» Task item
Below are the records; copy exactly the stretch from the line containing "[DFT-PBE] HgSnSeTe (Ima2), external" through the line containing "DD-r2SCANH minimum direct", both ends included, and nothing else.

[Stored items]
Simulation summary

[Stillinger-Weber (force field)] Cd₂ZnTe₃ (Cm), -0.5% uniaxial deformation along [001]: average volume per atom = 31.9 Å3/atom
[DFT (r2SCAN)] TiPt₃Si₄ (Pm): average volume per atom = 15.3 Å3/atom
[PET-MAD-S 1.6 (machine-learned potential)] Zr4GeSb7 (Pm), +0.8% biaxial strain in the (001) plane: average volume per atom = 23.8 Å3/atom
[DFT (r2SCAN)] PdH (Fm-3m): average volume per atom = 8.7 Å3/atom; vs measured: volume = 8.52 Å³/atom (diffraction)
[non-SCC DFTB (tight binding)] 4H-silicon carbide, biaxial ε_∥ = -1.2%, (0001) plane: average volume per atom = 10.3 Å3/atom; vs measured: unstrained SiC (24-layer polytype, R3m): volume = 10.37 Å³/atom (diffraction)
[PET-OMAD-S (machine-learned potential)] YLuGaN₃ (P3m1): average volume per atom = 12.1 Å3/atom
[SevenNet-l3i5 (machine-learned potential)] Zn2FeSi (Fm-3m) (remark: not the ground state): average volume per atom = 14.2 Å3/atom
[GFN1-xTB (tight binding)] PdNi₃Si₄ (Pm), -1.2% uniaxial deformation along [001] (remark: doubtful: it relaxed to a cell whose proportions differ from the given one's by over 8%): average volume per atom = 14.3 Å3/atom
[DFT-PBEsol] Ga₅AlP₄As₂ (Cm), biaxial ε_∥ = -4.5%, (100) plane: average volume per atom = 19.9 Å3/atom
[MACE-MPA-0 (machine-learned potential)] W2GeSiO8 (Cmmm): average volume per atom = 10.5 Å3/atom
[DFT-PBE] TiO2(B) (C2/m): average volume per atom = 12.2 Å3/atom; vs measured: TiO2 (P42/mnm): volume = 10.41 Å³/atom (diffraction)
[RPBE+D3] C15b Laves phase MgCu₄Sn, external pressure of 8 GPa: average volume per atom = 13.4 Å3/atom
[DFT-PBE] HgSnSeTe (Ima2), external pressure of 3 GPa: average volume per atom = 26.5 Å3/atom
[MACE-MPA-0 (machine-learned potential)] YScFe₂O₆ (P3̄m1): average volume per atom = 12.5 Å3/atom
[PET-MAD-S 1.6 (machine-learned potential)] Hf₃NbC₂N₂ (Cm), -1.5% uniaxial deformation along [001]: average volume per atom = 11.7 Å3/atom
[DFT-PBE] TiCoSi (Pnma): average volume per atom = 13.0 Å3/atom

DFT results

## LiPd2Be (space group Fm-3m)
r²SCAN results
crystallographic density Dx: 8.13 g/cm3
E_hull (compound itself excluded from the hull): -14 meV atom⁻¹
cohesive energy: 3.93 eV/atom
electronic density of states at the Fermi level N(EF): 0.17 per eV per atom

## Tl4OF2 (space group C2/m)
DD-r²SCANH with spin-orbit coupling results
DD-r2SCANH minimum direct gap minus fundamental gap: 0.20 eV

## Hg2CdSnF6 (space group Pnnm)
an independent-particle absorption spectrum (r²SCAN, shifted to HSE06's gap) results
Δn(589 nm): 0.214
index of refraction at 589 nm: 1.98
theoretical offset of the absorption edge above Eg: 0.08 eV

## Pd5As (space group C2/m)
r²SCAN results
solar absorption efficiency of a flat surface: 35 %
quasi-static Q_LSPR (−ε1/ε2) at 532 nm: 0.44
R(532 nm): 60 %
luminous transmittance in daylight (10 nm film): 24 %
absolute reflectance anisotropy between polarizations at 532 nm: 1 points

Computed values

AgC12N2H8Cl (C2); r2SCAN+rVV10; shear modulus: 6.4 GPa; E: 17.1 GPa; ν: 0.34; theoretical density: 2.15 g/cm³; modulus of hydrostatic compression: 16.3 GPa; universal anisotropy index A^U: 2.3
Ga6CuLa (P4/mmm); r2SCAN; shear modulus: 45.9 GPa; E: 116 GPa; ν: 0.27; theoretical density: 6.96 g/cm³; modulus of hydrostatic compression: 82.9 GPa; universal anisotropy index A^U: 0.28
PdIrLaP2 (P4/nmm); r2SCAN; shear modulus: 71.1 GPa; E: 185 GPa; ν: 0.30; theoretical density: 9.44 g/cm³; modulus of hydrostatic compression: 157 GPa; universal anisotropy index A^U: 0.04
ordered Hf0.5Ti0.5Zn (P4/mmm); r2SCAN; shear modulus: 57.8 GPa; E: 150 GPa; ν: 0.30; theoretical density: 9.03 g/cm³; modulus of hydrostatic compression: 125 GPa; universal anisotropy index A^U: 2.4
Ga2CuRh2MnTi2 (P-4m2); r2SCAN; shear modulus: 88.5 GPa; E: 231 GPa; ν: 0.30; theoretical density: 8.63 g/cm³; modulus of hydrostatic compression: 196 GPa; universal anisotropy index A^U: 0.37
Ir3RhLa2Si4 (P-4m2); r2SCAN; shear modulus: 66.2 GPa; E: 176 GPa; ν: 0.33; theoretical density: 10.1 g/cm³; modulus of hydrostatic compression: 170 GPa; universal anisotropy index A^U: 0.15
PbBa (Cmcm); r2SCAN; shear modulus: 15.5 GPa; E: 39.0 GPa; ν: 0.26; theoretical density: 6.85 g/cm³; modulus of hydrostatic compression: 27.0 GPa; universal anisotropy index A^U: 0.78
lanthanum aluminum germanide (I41md); r2SCAN; shear modulus: 53.3 GPa; E: 130 GPa; ν: 0.22; theoretical density: 5.60 g/cm³; modulus of hydrostatic compression: 74.6 GPa; universal anisotropy index A^U: 0.32
Fe2Ca2As2N (C2/m); r2SCAN; shear modulus: 39.7 GPa; E: 100 GPa; ν: 0.26; theoretical density: 4.75 g/cm³; modulus of hydrostatic compression: 69.3 GPa; universal anisotropy index A^U: 0.40
antiperovskite AuCa3N; r2SCAN; shear modulus: 31.7 GPa; E: 80.8 GPa; ν: 0.27; theoretical density: 4.96 g/cm³; modulus of hydrostatic compression: 59.8 GPa; universal anisotropy index A^U: 0.38
AgPd2Mo (P4/mmm); r2SCAN; shear modulus: 66.6 GPa; E: 177 GPa; ν: 0.33; theoretical density: 11.2 g/cm³; modulus of hydrostatic compression: 176 GPa; universal anisotropy index A^U: 1.1
Bi4GeTe7 (P-3m1); r2SCAN+rVV10; shear modulus: 20.6 GPa; E: 50.8 GPa; ν: 0.23; theoretical density: 7.44 g/cm³; modulus of hydrostatic compression: 30.1 GPa; universal anisotropy index A^U: 1.5; vs observed: density = 7.638 g/cm³ (trigonal, calculated from lattice parameters)
SnAlNb6 (Amm2); r2SCAN; shear modulus: 68.3 GPa; E: 180 GPa; ν: 0.32; theoretical density: 8.05 g/cm³; modulus of hydrostatic compression: 166 GPa; universal anisotropy index A^U: 0.48
TiSi2 (Pnma); r2SCAN; shear modulus: 97.1 GPa; E: 230 GPa; ν: 0.18; theoretical density: 3.99 g/cm³; modulus of hydrostatic compression: 118 GPa; universal anisotropy index A^U: 0.72; vs observed: TiSi2 (C54, Fddd): density = 4.04 g/cm³; TiSi2 (Fddd): shear modulus = 115 GPa, Young's modulus = 258.9 GPa (293 K), Poisson's ratio = 0.188 (single crystal, Hill average of Nakamura's measured elastic constants), bulk modulus = 148.9 GPa (single crystal, Hill average of Nakamura's measured elastic constants)
AlAu6La (P4/mmm); r2SCAN; shear modulus: 16.1 GPa; E: 46.2 GPa; ν: 0.43; theoretical density: 13.5 g/cm³; modulus of hydrostatic compression: 110 GPa; universal anisotropy index A^U: 3.8
In6PtCa (P4/mmm); r2SCAN; shear modulus: 21.5 GPa; E: 57.7 GPa; ν: 0.34; theoretical density: 7.58 g/cm³; modulus of hydrostatic compression: 59.2 GPa; universal anisotropy index A^U: 0.08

[OrbMol (a learned potential, on PBE0 structures)] insertion of Al(OH) into the H₃Si–SiH₂OH bond: ΔEr = -51.29 kJ mol⁻¹, singlet–triplet gap of the inserting species = 97.76 kJ mol⁻¹
[OrbMol (a learned potential, on PBE0 structures)] the insertion of Al(NH2) into H3Si-SiH3: ΔEr = -84.72 kJ mol⁻¹, singlet–triplet gap of the inserting species = 130.87 kJ mol⁻¹
[OrbMol (a learned potential, on PBE0 structures)] insertion of AlF into the H₃Si–SiH₂OH bond: ΔEr = -36.70 kJ mol⁻¹, singlet–triplet gap of the inserting species = 70.23 kJ mol⁻¹
[ωB97M-V (Psi4)] the insertion of AlF into H3Si-SiH3: ΔEr = -35.25 kJ mol⁻¹, singlet–triplet gap of the inserting species = 357.28 kJ mol⁻¹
Simulation summary

Ba3CaSn2 (Ibam) | HSE06 hybrid DFT | theoretical Eg 0.45 eV
PtH2Cl6 (C2/c) | HSE06 hybrid DFT | theoretical Eg 2.87 eV
Na2PuAgSb2 (Pmc2_1) | HSE06 hybrid DFT | theoretical Eg 0.00 eV
Bi4VTe7 (P-3m1) | r2SCAN+rVV10 | theoretical Eg 0.51 eV
C10H10O4 (P2_1/c) | HSE06 hybrid DFT | theoretical Eg 5.44 eV
UGeS (P4/nmm) | r2SCAN meta-GGA | theoretical Eg 0.00 eV
Sr3PtZn3 (C2/m) | r2SCAN meta-GGA | theoretical Eg 0.00 eV
RbIn2UBr6 (R3) | HSE06 hybrid DFT | theoretical Eg 2.91 eV
K2Tl3NpO6 (C2/m) | HSE06 hybrid DFT | theoretical Eg 2.17 eV
Sc5Ni2Al4 (Pbam) | r2SCAN meta-GGA | theoretical Eg 0.00 eV
RbAgMnCl6 (C2) | HSE06 hybrid DFT | theoretical Eg 1.64 eV
Cr2MnAl (P4mm) | r2SCAN meta-GGA | theoretical Eg 0.00 eV
Ba2Co3F10 (C2/m) | HSE06 hybrid DFT | theoretical Eg 4.99 eV
Zr2IrZn (Amm2) | r2SCAN meta-GGA | theoretical Eg 0.00 eV
Nb6AlSn (Amm2) | r2SCAN meta-GGA | theoretical Eg 0.00 eV
K6Br2Cl3F (C2/m) | HSE06 hybrid DFT | theoretical Eg 5.92 eV
SrHgRuO5 (P63/m) | HSE06 hybrid DFT | theoretical Eg 2.43 eV
TlPdInF6 (C2) | HSE06 hybrid DFT | theoretical Eg 3.48 eV
Zn2Si2SbAs3 (C2) | GW (G0W0 from r2SCAN) | theoretical Eg 1.50 eV
C18H16BrNO4 (P2_1) | r2SCAN+rVV10 | theoretical Eg 3.72 eV
C28H28N2O4 (P-1) | HSE06 hybrid DFT | theoretical Eg 3.38 eV
K4NaH5 (R-3m) | HSE06 hybrid DFT | theoretical Eg 4.46 eV
Mg2SnCl6 (P-31m) | HSE06 hybrid DFT | theoretical Eg 4.43 eV
ScMgPdIn (F-43m) | HSE06 hybrid DFT | theoretical Eg 0.00 eV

Formula  System  Theory  Vacuum work function [eV]
S2 Ta1  2D sheet, two monolayers stacked with a 180° twist, sulfur over hollow sites  DFT (LDA)  6.19
C  2D sheet, bilayer, parallel stacking, C over C  WC  4.57
Nb1 S2  2D sheet, parallel bilayer, S-on-Nb stacking  rVV10  5.49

» Result for this exercise
[DFT-PBE] HgSnSeTe (Ima2), external pressure of 3 GPa: average volume per atom = 26.5 Å3/atom
[MACE-MPA-0 (machine-learned potential)] YScFe₂O₆ (P3̄m1): average volume per atom = 12.5 Å3/atom
[PET-MAD-S 1.6 (machine-learned potential)] Hf₃NbC₂N₂ (Cm), -1.5% uniaxial deformation along [001]: average volume per atom = 11.7 Å3/atom
[DFT-PBE] TiCoSi (Pnma): average volume per atom = 13.0 Å3/atom

DFT results

## LiPd2Be (space group Fm-3m)
r²SCAN results
crystallographic density Dx: 8.13 g/cm3
E_hull (compound itself excluded from the hull): -14 meV atom⁻¹
cohesive energy: 3.93 eV/atom
electronic density of states at the Fermi level N(EF): 0.17 per eV per atom

## Tl4OF2 (space group C2/m)
DD-r²SCANH with spin-orbit coupling results
DD-r2SCANH minimum direct gap minus fundamental gap: 0.20 eV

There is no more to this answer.